▶ **What is required**:
What is needed here is an exact repetition of the records below, beginning at the line that has "As 6.203 4.233 0.989" and stopping after the line that has "Ga 3.998 0.02 5.233".
-- Supplied data follows --
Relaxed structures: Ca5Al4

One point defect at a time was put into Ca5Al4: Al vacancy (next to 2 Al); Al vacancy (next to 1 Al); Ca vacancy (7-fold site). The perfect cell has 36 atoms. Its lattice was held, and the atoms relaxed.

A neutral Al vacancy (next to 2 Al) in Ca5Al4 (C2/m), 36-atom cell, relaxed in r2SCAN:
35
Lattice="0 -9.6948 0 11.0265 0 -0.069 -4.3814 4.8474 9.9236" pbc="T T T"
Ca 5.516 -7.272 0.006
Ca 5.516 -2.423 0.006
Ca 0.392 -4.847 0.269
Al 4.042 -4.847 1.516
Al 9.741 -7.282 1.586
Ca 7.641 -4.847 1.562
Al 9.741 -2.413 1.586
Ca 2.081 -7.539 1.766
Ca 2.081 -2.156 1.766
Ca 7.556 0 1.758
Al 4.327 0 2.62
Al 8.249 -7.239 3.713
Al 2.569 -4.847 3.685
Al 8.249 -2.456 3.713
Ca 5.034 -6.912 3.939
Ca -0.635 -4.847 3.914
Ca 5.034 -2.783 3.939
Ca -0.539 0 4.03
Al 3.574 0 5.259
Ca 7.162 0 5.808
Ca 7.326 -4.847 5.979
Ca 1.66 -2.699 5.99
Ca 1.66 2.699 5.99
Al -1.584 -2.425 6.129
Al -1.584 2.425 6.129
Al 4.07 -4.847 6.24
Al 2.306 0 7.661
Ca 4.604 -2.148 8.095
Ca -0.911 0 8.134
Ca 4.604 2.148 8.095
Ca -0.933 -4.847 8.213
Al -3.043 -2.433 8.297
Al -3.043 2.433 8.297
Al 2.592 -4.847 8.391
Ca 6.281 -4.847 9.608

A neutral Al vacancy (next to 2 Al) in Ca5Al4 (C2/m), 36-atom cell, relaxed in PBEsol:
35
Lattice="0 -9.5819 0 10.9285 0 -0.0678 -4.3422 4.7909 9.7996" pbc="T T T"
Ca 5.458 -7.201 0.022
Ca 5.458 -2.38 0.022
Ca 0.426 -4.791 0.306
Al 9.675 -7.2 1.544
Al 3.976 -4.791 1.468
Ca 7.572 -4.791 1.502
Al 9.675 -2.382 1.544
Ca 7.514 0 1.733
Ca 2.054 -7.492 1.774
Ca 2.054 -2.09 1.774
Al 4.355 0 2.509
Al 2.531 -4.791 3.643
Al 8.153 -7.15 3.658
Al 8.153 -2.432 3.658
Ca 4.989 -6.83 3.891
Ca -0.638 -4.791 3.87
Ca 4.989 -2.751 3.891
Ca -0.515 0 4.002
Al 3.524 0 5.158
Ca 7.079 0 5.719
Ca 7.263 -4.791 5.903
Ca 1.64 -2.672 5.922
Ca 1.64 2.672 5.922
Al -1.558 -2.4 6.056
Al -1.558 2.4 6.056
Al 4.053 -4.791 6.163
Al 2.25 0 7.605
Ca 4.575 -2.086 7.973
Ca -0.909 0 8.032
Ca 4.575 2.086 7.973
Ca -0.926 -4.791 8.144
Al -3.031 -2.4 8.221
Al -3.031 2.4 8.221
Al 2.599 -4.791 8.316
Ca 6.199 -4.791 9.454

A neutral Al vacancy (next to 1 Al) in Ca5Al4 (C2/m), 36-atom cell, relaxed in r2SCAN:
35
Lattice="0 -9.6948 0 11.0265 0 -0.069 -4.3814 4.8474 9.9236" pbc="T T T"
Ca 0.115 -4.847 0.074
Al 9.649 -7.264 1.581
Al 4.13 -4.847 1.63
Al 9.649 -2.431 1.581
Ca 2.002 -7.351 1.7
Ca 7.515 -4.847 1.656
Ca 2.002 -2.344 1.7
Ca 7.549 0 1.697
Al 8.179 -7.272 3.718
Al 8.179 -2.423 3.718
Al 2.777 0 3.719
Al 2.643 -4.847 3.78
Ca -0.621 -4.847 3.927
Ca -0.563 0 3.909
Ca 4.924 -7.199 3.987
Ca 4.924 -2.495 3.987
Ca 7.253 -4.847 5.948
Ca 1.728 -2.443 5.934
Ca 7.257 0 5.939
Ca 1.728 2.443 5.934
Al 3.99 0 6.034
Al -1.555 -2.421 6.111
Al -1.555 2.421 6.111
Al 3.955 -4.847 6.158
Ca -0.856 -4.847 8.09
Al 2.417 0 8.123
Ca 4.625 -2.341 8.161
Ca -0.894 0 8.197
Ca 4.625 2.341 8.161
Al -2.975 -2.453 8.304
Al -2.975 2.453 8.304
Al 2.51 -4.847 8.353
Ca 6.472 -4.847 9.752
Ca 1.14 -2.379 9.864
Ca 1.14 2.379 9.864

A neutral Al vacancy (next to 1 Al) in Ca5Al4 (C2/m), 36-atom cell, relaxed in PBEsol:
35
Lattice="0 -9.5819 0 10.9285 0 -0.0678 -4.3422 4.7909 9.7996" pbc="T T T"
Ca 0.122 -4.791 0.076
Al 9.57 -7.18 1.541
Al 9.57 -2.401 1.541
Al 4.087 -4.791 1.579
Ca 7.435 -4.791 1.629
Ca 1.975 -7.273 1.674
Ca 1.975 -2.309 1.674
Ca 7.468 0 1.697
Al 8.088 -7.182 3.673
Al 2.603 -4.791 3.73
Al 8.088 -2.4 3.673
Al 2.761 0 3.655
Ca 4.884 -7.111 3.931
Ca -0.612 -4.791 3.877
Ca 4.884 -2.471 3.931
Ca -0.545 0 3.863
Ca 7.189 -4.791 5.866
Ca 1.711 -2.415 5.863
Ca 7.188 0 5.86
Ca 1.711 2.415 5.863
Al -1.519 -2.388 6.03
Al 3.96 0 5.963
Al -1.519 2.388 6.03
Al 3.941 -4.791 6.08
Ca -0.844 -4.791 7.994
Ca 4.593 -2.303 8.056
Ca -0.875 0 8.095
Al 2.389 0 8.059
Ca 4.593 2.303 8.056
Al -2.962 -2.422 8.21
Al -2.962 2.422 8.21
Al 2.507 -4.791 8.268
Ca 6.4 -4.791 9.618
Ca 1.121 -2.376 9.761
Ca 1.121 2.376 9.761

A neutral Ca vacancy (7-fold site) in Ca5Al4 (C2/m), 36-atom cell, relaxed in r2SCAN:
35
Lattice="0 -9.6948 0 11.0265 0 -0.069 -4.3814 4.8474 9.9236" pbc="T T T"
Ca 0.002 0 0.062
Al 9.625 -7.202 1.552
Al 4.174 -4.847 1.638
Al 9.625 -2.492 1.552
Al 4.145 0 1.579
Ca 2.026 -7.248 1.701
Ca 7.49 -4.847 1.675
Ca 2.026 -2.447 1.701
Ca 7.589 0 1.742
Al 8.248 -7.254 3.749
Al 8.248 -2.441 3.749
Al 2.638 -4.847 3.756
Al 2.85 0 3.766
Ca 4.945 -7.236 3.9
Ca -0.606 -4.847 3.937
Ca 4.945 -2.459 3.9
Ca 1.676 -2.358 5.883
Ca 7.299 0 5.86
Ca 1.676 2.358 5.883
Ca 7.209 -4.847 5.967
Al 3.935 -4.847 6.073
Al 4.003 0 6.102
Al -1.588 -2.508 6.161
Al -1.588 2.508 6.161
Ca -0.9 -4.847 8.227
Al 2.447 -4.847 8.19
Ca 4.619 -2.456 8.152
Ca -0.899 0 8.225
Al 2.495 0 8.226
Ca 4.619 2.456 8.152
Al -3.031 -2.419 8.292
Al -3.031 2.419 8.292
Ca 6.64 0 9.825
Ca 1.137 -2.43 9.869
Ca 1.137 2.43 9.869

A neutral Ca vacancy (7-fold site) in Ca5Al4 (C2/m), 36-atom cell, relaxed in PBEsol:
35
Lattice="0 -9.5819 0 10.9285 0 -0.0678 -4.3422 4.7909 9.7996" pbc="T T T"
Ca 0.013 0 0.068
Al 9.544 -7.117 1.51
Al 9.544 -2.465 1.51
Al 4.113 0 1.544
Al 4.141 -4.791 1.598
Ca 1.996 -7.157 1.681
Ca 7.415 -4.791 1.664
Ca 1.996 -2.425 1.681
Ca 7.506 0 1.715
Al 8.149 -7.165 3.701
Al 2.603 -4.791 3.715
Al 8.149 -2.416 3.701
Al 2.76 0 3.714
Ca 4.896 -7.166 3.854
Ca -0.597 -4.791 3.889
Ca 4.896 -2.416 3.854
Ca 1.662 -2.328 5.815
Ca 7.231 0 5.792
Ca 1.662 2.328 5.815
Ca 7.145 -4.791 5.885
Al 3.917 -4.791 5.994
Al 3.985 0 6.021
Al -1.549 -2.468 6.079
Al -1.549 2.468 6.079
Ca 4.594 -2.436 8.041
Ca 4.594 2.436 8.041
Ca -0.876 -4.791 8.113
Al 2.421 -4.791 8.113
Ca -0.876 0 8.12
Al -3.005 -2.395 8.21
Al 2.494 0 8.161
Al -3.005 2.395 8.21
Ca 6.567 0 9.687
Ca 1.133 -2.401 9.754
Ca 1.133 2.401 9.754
-- Supplied data concluded --
-- Supplied data follows --
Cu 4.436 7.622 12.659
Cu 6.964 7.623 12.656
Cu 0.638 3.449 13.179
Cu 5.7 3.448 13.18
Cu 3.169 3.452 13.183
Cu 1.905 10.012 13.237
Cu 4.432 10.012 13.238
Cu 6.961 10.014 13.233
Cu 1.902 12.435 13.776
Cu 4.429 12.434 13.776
-- Supplied data concluded --
-- Supplied data follows --
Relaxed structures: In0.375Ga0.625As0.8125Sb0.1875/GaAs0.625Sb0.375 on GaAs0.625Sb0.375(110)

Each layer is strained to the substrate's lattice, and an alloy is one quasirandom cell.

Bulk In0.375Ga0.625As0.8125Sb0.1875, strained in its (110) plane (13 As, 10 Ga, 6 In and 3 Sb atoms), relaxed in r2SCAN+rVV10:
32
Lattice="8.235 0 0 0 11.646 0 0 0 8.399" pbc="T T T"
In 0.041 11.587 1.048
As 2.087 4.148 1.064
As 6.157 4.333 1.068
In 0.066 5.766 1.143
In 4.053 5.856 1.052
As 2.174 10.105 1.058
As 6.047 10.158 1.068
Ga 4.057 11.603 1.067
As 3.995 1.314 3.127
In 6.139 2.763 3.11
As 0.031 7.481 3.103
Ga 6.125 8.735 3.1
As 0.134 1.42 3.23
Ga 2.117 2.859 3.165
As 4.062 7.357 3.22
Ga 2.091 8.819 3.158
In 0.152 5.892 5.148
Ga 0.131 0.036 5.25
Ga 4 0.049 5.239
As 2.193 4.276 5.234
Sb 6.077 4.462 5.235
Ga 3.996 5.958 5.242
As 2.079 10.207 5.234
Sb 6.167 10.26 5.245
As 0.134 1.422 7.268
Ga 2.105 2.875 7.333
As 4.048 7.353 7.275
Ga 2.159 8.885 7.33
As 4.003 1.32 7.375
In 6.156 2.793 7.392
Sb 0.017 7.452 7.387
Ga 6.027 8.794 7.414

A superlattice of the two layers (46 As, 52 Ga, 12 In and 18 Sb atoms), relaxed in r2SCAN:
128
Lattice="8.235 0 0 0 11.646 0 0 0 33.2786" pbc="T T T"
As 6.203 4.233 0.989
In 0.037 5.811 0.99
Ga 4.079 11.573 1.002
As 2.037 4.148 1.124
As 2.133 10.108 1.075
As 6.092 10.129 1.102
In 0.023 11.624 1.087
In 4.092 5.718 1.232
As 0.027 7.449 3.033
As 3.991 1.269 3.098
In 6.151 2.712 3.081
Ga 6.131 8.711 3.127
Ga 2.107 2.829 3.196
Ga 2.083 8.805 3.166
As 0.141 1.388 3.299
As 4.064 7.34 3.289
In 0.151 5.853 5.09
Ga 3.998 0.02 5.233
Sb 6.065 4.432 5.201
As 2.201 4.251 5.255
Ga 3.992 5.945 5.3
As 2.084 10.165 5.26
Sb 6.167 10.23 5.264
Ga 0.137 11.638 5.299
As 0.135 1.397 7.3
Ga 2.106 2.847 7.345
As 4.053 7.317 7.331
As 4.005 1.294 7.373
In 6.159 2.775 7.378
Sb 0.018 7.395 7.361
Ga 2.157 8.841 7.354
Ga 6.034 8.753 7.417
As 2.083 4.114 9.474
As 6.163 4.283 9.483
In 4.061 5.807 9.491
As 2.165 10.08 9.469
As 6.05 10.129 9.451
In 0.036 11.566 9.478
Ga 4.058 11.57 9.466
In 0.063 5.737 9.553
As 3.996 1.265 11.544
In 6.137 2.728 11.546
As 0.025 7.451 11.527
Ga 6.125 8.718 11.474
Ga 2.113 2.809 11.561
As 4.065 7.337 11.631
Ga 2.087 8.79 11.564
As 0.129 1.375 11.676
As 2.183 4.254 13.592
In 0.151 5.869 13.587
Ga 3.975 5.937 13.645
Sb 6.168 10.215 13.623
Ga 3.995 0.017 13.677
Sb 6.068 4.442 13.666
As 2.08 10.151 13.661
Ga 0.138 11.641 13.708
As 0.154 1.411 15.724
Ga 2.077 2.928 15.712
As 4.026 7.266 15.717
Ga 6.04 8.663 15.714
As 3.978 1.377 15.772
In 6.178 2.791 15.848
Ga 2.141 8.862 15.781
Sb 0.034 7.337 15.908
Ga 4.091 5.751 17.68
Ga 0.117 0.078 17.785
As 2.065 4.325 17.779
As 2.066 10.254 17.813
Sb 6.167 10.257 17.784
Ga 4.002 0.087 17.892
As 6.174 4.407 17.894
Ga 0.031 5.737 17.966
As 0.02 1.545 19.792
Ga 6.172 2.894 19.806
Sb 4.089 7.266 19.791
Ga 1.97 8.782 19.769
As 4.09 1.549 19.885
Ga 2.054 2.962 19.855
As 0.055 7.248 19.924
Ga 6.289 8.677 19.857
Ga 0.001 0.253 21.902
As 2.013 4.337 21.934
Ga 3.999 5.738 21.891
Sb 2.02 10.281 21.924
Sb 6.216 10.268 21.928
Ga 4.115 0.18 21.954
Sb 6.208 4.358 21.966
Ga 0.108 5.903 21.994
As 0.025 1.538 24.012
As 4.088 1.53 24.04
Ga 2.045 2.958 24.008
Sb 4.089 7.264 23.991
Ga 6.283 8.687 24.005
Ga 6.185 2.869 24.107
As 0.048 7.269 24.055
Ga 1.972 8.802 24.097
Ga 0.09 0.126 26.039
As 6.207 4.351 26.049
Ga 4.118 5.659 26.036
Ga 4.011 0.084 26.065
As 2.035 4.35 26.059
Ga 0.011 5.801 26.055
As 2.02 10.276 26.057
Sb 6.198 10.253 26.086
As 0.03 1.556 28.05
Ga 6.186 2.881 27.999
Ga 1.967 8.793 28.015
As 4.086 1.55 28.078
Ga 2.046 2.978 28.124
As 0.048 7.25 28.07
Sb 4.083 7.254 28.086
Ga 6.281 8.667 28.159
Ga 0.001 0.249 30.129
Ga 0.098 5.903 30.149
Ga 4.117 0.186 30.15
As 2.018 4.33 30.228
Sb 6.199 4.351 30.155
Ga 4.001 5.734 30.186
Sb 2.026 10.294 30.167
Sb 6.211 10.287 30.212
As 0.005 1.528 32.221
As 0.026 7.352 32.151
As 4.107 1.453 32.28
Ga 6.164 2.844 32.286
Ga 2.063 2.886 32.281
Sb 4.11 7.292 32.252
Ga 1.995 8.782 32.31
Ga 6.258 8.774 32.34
-- Supplied data concluded --
▶ **Final answer**:
As 6.203 4.233 0.989
In 0.037 5.811 0.99
Ga 4.079 11.573 1.002
As 2.037 4.148 1.124
As 2.133 10.108 1.075
As 6.092 10.129 1.102
In 0.023 11.624 1.087
In 4.092 5.718 1.232
As 0.027 7.449 3.033
As 3.991 1.269 3.098
In 6.151 2.712 3.081
Ga 6.131 8.711 3.127
Ga 2.107 2.829 3.196
Ga 2.083 8.805 3.166
As 0.141 1.388 3.299
As 4.064 7.34 3.289
In 0.151 5.853 5.09
Ga 3.998 0.02 5.233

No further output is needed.